What with digital photography, recordings from statellite TV, digitised music collection (what else does one do with vinyl LPs and 45s) one ends up with lots of files.
Over the years I have progressively upgraded my digital storage (who remembers 5 1/4 inch floppies) until today I have 3 TB disks (about 6 disks, plus numerous 2, 1.5 and 1 TBs).
About 3 years ago one of my master disks packed in. No problem, every file existed on an back-up. But the files were spread over multiple (smaller disks) and in some cases the same file was on two different back-up disks but the back-up disks were not identical.
Ah, I ended up with a new “master” disk that unfortunately contained multiple copies.
I tried a few freeware programs to find duplicates, but it was just to difficult.
So I reached for the Microsoft equivalent of a soldering iron (Visual Basic) and got programming.

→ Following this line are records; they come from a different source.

Relaxed structures: I4/mmm Ba2ZrO4(001) on F-43m NbRuSb(100)

2 cells of Ba2ZrO4(001) on 2 of NbRuSb(100), with [110] along [001]; the film is strained by +4.0% and +4.0% in the plane and −2.2% along its normal. The learned potential PET-MAD placed the film on the substrate, for up to three pairs of terminations. DFT then relaxed up to 6 Å on each side of the interface, with the rest of the substrate held and the rest of the film rigid, and the same atoms of each slab alone.

The interface (12 Ba, 16 Nb, 24 O, 16 Ru, 16 Sb and 6 Zr atoms), relaxed in r2SCAN+rVV10:
90
Lattice="4.3486 4.3486 0 -4.3486 4.3486 0 0 0 57.6" pbc="T T F"
Ru 2.177 4.357 7.218
Sb -4.099 4.355 8.246
Sb -0.246 4.354 8.245
Nb 2.177 2.331 8.533
Nb 2.175 6.369 8.535
Ru 0.002 2.178 9.957
Ru 0.001 6.526 9.957
Sb 2.177 2.184 11.509
Nb -4.333 4.349 11.457
Nb -0.014 4.35 11.458
Sb 2.178 6.516 11.509
Ru -2.174 4.349 13.009
Ru 2.174 4.349 13.009
Sb 0 0 14.546
Nb -2.174 2.174 14.546
Nb 2.174 2.174 14.546
Sb 0 4.349 14.546
Ru 0 2.174 16.084
Ru 0 6.523 16.084
Nb 0 0 17.621
Sb -2.174 2.174 17.621
Sb 2.174 2.174 17.621
Nb 0 4.349 17.621
Ru -2.174 4.349 19.159
Ru 2.174 4.349 19.159
Sb 0 0 20.696
Nb -2.174 2.174 20.696
Nb 2.174 2.174 20.696
Sb 0 4.349 20.696
Ru 0 2.174 22.234
Ru 0 6.523 22.234
Nb 0 0 23.771
Sb -2.174 2.174 23.771
Sb 2.174 2.174 23.771
Nb 0 4.349 23.771
Ru -2.174 4.349 25.309
Ru 2.174 4.349 25.309
Sb 0.005 4.341 26.81
Sb -0.004 8.69 26.813
Nb -2.172 6.52 26.874
Nb 2.177 6.517 26.873
Ru 0.006 2.176 28.362
Ru 0.006 6.503 28.361
Nb -4.162 4.337 29.789
Nb -0.152 4.338 29.808
Sb 2.188 2.391 30.049
Sb 2.187 6.271 30.042
Ru -2.203 4.328 31.23
O -2.198 4.247 33.223
Ba -0.065 2.235 33.322
O 1.511 4.318 33.34
Ba -0.055 6.41 33.325
O 4.143 4.305 35.111
O 1.995 2.108 35.242
Zr -2.316 4.311 35.341
Zr 2.033 4.32 35.272
O 1.99 6.481 35.318
O -0.252 4.307 35.492
Ba -0.121 2.104 37.183
Ba -0.183 6.548 37.182
O 2.047 4.203 37.368
O -2.616 4.332 37.363
O -0.193 2.133 39.755
O -0.193 6.481 39.755
Ba -2.367 4.305 39.929
Ba 1.981 4.305 39.929
Zr -0.193 2.132 41.84
O 1.982 2.127 41.84
O -0.194 4.307 41.838
O 4.155 4.307 41.838
Zr -0.193 6.481 41.84
O 1.981 6.476 41.84
Ba -2.367 4.305 43.75
Ba 1.982 4.305 43.75
O -0.193 2.133 43.924
O -0.193 6.481 43.924
O -2.506 4.304 46.302
O 1.842 4.304 46.302
Ba -0.134 2.135 46.478
Ba -0.134 6.484 46.478
O 1.973 2.128 48.409
Zr -2.305 4.309 48.403
O -0.246 4.297 48.384
Zr 2.044 4.309 48.403
O 4.103 4.297 48.384
O 1.973 6.477 48.409
Ba 0.059 2.143 50.302
Ba 0.059 6.492 50.302
O -2.65 4.296 50.419
O 1.699 4.296 50.419

The strained slab of I4/mmm Ba2ZrO4(001) alone (12 Ba, 24 O and 6 Zr atoms), relaxed in r2SCAN+rVV10:
42
Lattice="4.3486 4.3486 0 -4.3486 4.3486 0 0 0 30.24" pbc="T T F"
O 1.998 3.885 6.551
O -2.349 4.68 6.55
Ba 0.025 2.111 6.677
Ba -0.377 6.458 6.678
O 1.999 6.457 8.335
O -0.175 4.284 8.541
Zr 1.998 4.3 8.55
O 4.173 4.282 8.542
Zr -2.351 4.27 8.55
O 1.998 2.108 8.785
Ba -0.25 2.111 10.475
Ba -0.104 6.457 10.475
O -2.346 4.059 10.638
O 1.999 4.507 10.638
O -0.173 2.109 13.031
O -0.173 6.458 13.031
Ba -2.347 4.282 13.205
Ba 2.001 4.282 13.205
Zr -0.173 2.109 15.116
O 2.002 2.104 15.116
O -0.174 4.283 15.114
O 4.175 4.283 15.114
Zr -0.173 6.458 15.116
O 2.002 6.453 15.116
Ba -2.347 4.282 17.026
Ba 2.002 4.282 17.026
O -0.173 2.109 17.201
O -0.173 6.458 17.201
O -2.486 4.28 19.579
O 1.862 4.28 19.579
Ba -0.114 2.112 19.755
Ba -0.114 6.46 19.755
O 1.993 2.105 21.686
Zr -2.285 4.286 21.679
O -0.226 4.274 21.66
Zr 2.064 4.286 21.679
O 4.123 4.274 21.66
O 1.993 6.454 21.686
Ba 0.079 2.12 23.578
Ba 0.079 6.469 23.578
O -2.63 4.273 23.695
O 1.719 4.273 23.695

At least I had the sense to stop using VB6 and move on to .Net and VB-2008. I like VB6 put it is just too old!
My VB program links to an embedded database (SQLite), the program executes an MD5 hash function over each file under a given starting point (typically “D:/”) and places the file’s path, name and MD5 hash value in the database. Using a not too powerful PC a complete scan of a 2 TB disk took 14 hours! Then I run SQL commands to find files with the same MD5 hash value. Initially I had a loop that said:
for each file in the database
get its MD5 hash and mark all other files with the same MD5 as duplicate
The principle was sound, but the practise was rubbish. The loop was taking about 2 seconds per iteration (=140 hours for a 2TB disk). With a bit of research, and quite a few false starts, I was able to create 5 SQL statments, each containing nested statements, so that in less than 30 seconds every duplicate in the database was identified, and it even identified whether a directory was duplicated.
This program has been progressively updated. For example: it can not identify if a MP3 track is duplicated (in the sense of same song but different quality), but it can identify if it is the same MP3 but different tagging information. I can create a database for my back-up disk, and compare the database with the master disk, and then automatically synchronise the back-up.
That was my first real play with hash functions and with SQL. What I wanted to do next was find a simple way to “publish” the application without having to redistribute .Net. If I publish the files with the Visual Studio publishing function the resulting file is 135 Mbytes!
Oh, it was written in Visual Basic and linked to the “SQLite ADO.Net 2.0/3.5 Provider” which provided a Visual Basic wrapper for the embedded database called SQLite.